**Exercise:**
Check each line below for the word "According" and give the count alone.
━━ Extracted material ━━
At the r2SCAN level, barium hexafluorostannate (R-3) shows a shear modulus of 26 GPa and an E of 66 GPa.
At the r2SCAN+rVV10 level, Ge4TeSe3 (R3m) shows a shear modulus of 24 GPa and an E of 58 GPa.
At the r2SCAN level, wurtzite-derived Mg2N3Sb (Cmc2_1) shows a shear modulus of 65 GPa and an E of 165 GPa.
According to r2SCAN, B24MoO48Sc7 (P1) has a shear modulus of 27 GPa and an E of 68 GPa.
According to r2SCAN+U, manganostibite (AsMn7O12Sb) has a shear modulus of 48 GPa and an E of 129 GPa.
According to r2SCAN, CeN4Nb2 (Cmcm) has a shear modulus of 138 GPa and an E of 345 GPa.
According to r2SCAN, Al4MnPt2 (P4/mmm) has a shear modulus of 71 GPa and an E of 184 GPa.
According to r2SCAN+D4, SbTe2 (P2_1/m) has a shear modulus of 16 GPa and an E of 38 GPa.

DFT results

Crystal & Space group & Method & Result \\
\hline
VPt₃Te₈ & P2/m, monoclinic & PBE+D3(BJ) & density 9.361 g/cm³; mean distance to the nearest neighbour 2.698 Å; lattice constant a 5.286 Å; lattice constant b 3.981 Å; lattice constant c 13.97 Å; β of the conventional cell 90.27 ° \\
MnPtNi₆ & P4/mmm, tetragonal & DFT-PBE & density 10.58 g/cm³; mean distance to the nearest neighbour 2.532 Å; lattice constant a 3.611 Å; lattice constant c 7.245 Å; mean distance from the Mn site to its 12 nearest neighbours 2.534 Å \\
Au₄Ge₃ & R3̄m, rhombohedral & PBE+D3(BJ) & density 12.89 g/cm³; mean distance to the nearest neighbour 2.570 Å; lattice constant a 3.151 Å; lattice constant c 45.20 Å; mean distance from the Ge site to its first shell of neighbours 2.647 Å \\
HfLiGa & P6̄m2, hexagonal & DFT-PBE & density 8.162 g/cm³; mean distance to the nearest neighbour 2.684 Å; lattice constant a 4.396 Å; lattice constant c 3.101 Å; mean distance from the Li site to its 3 nearest neighbours 2.538 Å \\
Calculated properties

Q: What does DFT (r2SCAN) give for filled skutterudite LaPt₄Ge₁₂?
A: The total magnetic moment per atom is 0.0 μB/atom.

DFT results

[r²SCAN] GaP: density = 4.129 g/cm³, mean distance to the nearest neighbour = 2.361 Å, lattice constant a = 5.451 Å, mean distance from Ga to its 4 nearest neighbours = 2.361 Å; vs experiment: density 4130 kg/m³ (cubic -43m), a = 5.449 Å (zincblende)
[r²SCAN] rhombohedral Au3Mo (space group R-3m, rhombohedral): density = 16.84 g/cm³, mean distance to the nearest neighbour = 2.842 Å, lattice constant a = 2.866 Å, lattice constant c = 28.56 Å, mean distance from the Au site to its 12 nearest neighbours = 2.894 Å
[r²SCAN] triclinic GaAlIn4P4Sb2 (space group P1, triclinic): density = 4.815 g/cm³, mean distance to the nearest neighbour = 2.493 Å, lattice constant a = 7.301 Å, lattice constant b = 7.301 Å, lattice constant c = 7.303 Å, mean distance from the P site to its 4 nearest neighbours = 2.513 Å
[r²SCAN] Ga4AlSb5 (space group I-4): density = 5.244 g/cm³, mean distance to the nearest neighbour = 2.658 Å, lattice constant a = 9.712 Å, lattice constant c = 6.142 Å, mean distance from the Sb site to its 4 nearest neighbours = 2.660 Å
[r²SCAN] monoclinic InNaAs2O7 (space group C2, monoclinic): density = 4.543 g/cm³, mean distance to the nearest neighbour = 1.773 Å, lattice constant a = 6.986 Å, lattice constant b = 8.843 Å, lattice constant c = 4.829 Å, β of the conventional cell = 101.6 °
[r²SCAN] tetragonal Mg3BN3 (space group P4/mmm, tetragonal): density = 2.798 g/cm³, mean distance to the nearest neighbour = 1.751 Å, lattice constant a = 3.085 Å, lattice constant c = 7.842 Å, shortest distance from Mg to another atom = 2.017 Å; vs experiment: Mg3BN3 (tetragonal, high-pressure phase): density 2.8 g/cm³ (calculated from lattice parameters)
[r²SCAN] trigonal Sr3SeTe2 (space group P-3m1, trigonal): density = 4.667 g/cm³, mean distance to the nearest neighbour = 3.263 Å, lattice constant a = 4.639 Å, lattice constant c = 11.40 Å, mean distance from the Sr site to its 6 nearest neighbours = 3.285 Å
[r²SCAN] trigonal Ti3Sc2N4 (space group P-3m1, trigonal): density = 4.764 g/cm³, mean distance to the nearest neighbour = 2.135 Å, lattice constant a = 3.064 Å, lattice constant c = 12.41 Å, mean distance from the Ti site to its first shell of neighbours = 2.112 Å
Computed values

formula	symmetry	case	lab value	theory	result
trigonal Sn₃S₂Se₂Te₂	#156	in the Pt₃S₂Se₂Te₂ lattice	-	rVV10	density of states N(E) averaged over approximately EF ± 0.2 eV 0.394 states/eV per atom
beta′-MoO3	P21/c	+1% biaxial strain in the (001) plane	unstrained MoO3 (P21/c): volume = 13.34 Å³/atom (diffraction)	r²SCAN	mean atomic volume 13.7 Å³ per atom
━━━
**Answer to the exercise:**
5